#### Activity:
Check statements (a), (b) and (c) against the source passage. For each one, answer yes if it agrees with the passage or no if it does not, and quote the exact words that decide it.
(a) The writer's previous message came in the 4th week of self-isolation.
(b) The writer is now close to six months of what has been almost fully accepted as normal.
(c) The writer describes the new life as a surreal feeling.

#### Source passage:
=-=-=-=-=
5/10/20

Pink Lazy Oaf Shift Dress and Block Heels


Hi, my dear friends,

Last time I wrote to you It had been my 4th week in self-isolation. Now I am approaching the two month mark of what I have now almost fully accepted as normal. It is such a surreal feeling, this new life that revolves around home, self-care, studying, staying connected to family and friends. Thoughts of work, office politics, London, plans, goals, worrying about other people and their opinions have been replaced by content, family, friends, my own needs and "wants". It is humiliating to me that only at nearly 27 I am waking up as a person and doing what my body needs. For first time, I am not only saying, but I am actually doing so -  living the truth of putting myself first as much as I can during this time.
=-=-=-=-=
#### Data excerpt:
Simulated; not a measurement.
{"formula": "K3GdGe3O8(OH)2", "space_group": "Pnma", "property": "refractive index and optical absorption", "method": {"name": "r²SCAN by independent particles, moved to HSE06's gap, without excitons, local fields, phonons or spin–orbit coupling", "program": "dft", "known_error": "We have no test on magnets, and in our tests on 54 other crystals with direct gaps over 1.2 eV, it missed the refractive index measured below the gap by 3% on average."}, "notes": ["In a magnet one shift for all transitions is crude, and those within an ion's own shell, which colour many such crystals, are missing. r²SCAN misplaces the f levels of Gd, so the transitions from or to them are unreliable.", "The remaining notes are on the crystal's structure and ground state.", "The gap in r²SCAN is typically 20 to 30% too narrow, by our tests.", "r²SCAN can choose the wrong magnetic order, or give one to a crystal that really has none."], "caution": "The crystal's structure or ground state is in some doubt; see the notes after the results.", "values": {"refractive_index_at_long_wavelengths": 1.63, "electronic_permittivity": 2.67, "refractive_index_at_589_nm": 1.65, "refractive_index_at_589_nm_by_polarisation": {"along a": 1.67, "along b": 1.63, "along c": 1.66}, "birefringence_at_long_wavelengths": 0.036, "birefringence_at_589_nm": 0.038, "abbe_number": 53, "onset_of_direct_absorption_at_1_per_μm_eV": 5.8, "onset_above_band_gap_eV": 0.28, "onset_of_direct_absorption_at_10_per_μm_eV": 6.73, "direct_absorption_at_589_nm_per_μm": 0, "efficiency_of_an_ideal_solar_cell_0.5_μm_thick_by_direct_absorption_percent": 0.0}, "structure": {"cell": {"a": 13.74, "b": 13.639, "c": 6.081}, "sites": [["K", "4c", 0.1292, 0.25, 0.078], ["K", "8d", 0.132, 0.0188, 0.4141], ["Gd", "4c", 0.4573, 0.25, 0.9166], ["Ge", "4c", 0.2449, 0.25, 0.5865], ["Ge", "8d", 0.0993, 0.5981, 0.9124], ["O", "4c", 0.1203, 0.25, 0.5727], ["O", "4c", 0.2954, 0.25, 0.8443], ["O", "8d", 0.0323, 0.6289, 0.1443], ["O", "8d", 0.0403, 0.6251, 0.6696], ["O", "8d", 0.1314, 0.0295, 0.917], ["O", "8d", 0.2189, 0.6472, 0.9226], ["H", "8d", 0.0715, 0.0688, 0.8851]], "relaxed_in": "r²SCAN", "starting_structure": "a measured one from the Crystallography Open Database"}, "ground_state": {"method": "r²SCAN", "program": "dft", "energy_above_hull_meV_per_atom": 0, "magnetic_order": "ferromagnetic", "kind_of_order_is_decided_in_this_method": false}, "notes_on_the_results": {"notes": ["Every transition is moved up by 1.25 eV, which makes the least direct gap 5.51 eV, as in HSE06. That is also its band gap.", "The transition across r²SCAN's least direct gap, at Γ, is weak: its Kane energy 2|p|²/m is 0.57 eV, as a mean over polarisations (1.7 along a, 0.00 along b and 0.00 along c). That is summed over the 2 transitions within about 0.03 eV of the lowest. The first transition at that point whose mean Kane energy is 1 eV or more lies 0.47 eV higher.", "Some polarisation reaches 1 per μm at 5.76 eV, and at 5.89 eV all of them do, a spread of 0.13 eV. By axis, it is first reached at 5.76 eV along a, 5.76 eV along b and 5.89 eV along c.", "Up to 13 eV, the mean ε₂, smoothed by 0.1 eV, has peaks of 2.6 at 8.7 eV and 2.5 at 9.9 eV.", "The onsets share the error of HSE06's gap. In our tests on crystals other than halides to which it gave 4 to 6 eV, HSE06 missed 14 measured band gaps by 0.4 eV on average, nearly always too narrow, and 28 edges of absorption by as much, either way.", "The remaining notes are on the crystal's structure and ground state.", "The magnetic order is undecided, since the lowest states are too close to rank with confidence."]}, "run_times": {"this_property": ["HSE06 single point (76 atoms, 4 k-points, spin-polarised): 80 s on 32 vCPUs (Intel Xeon).", "r²SCAN single point with independent-particle optics (76 atoms, 32 k-points, 597 bands, k·p interpolation between the k-points, spin-polarised): 8.7 min on 16 vCPUs (Intel Xeon).", "r²SCAN single point with independent-particle optics (76 atoms, 32 k-points, 1 k-point for the optics, 181 empty bands, spin-polarised): 5.9 min on 16 vCPUs (AMD EPYC).", "Together these used 4.6 vCPU-hours."]}}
=-=-=-=-=
#### Written answer:
(a) Yes: "Last time I wrote to you It had been my 4th week in self-isolation."
(b) No: "Now I am approaching the two month mark of what I have now almost fully accepted as normal."
(c) Yes: "It is such a surreal feeling, this new life"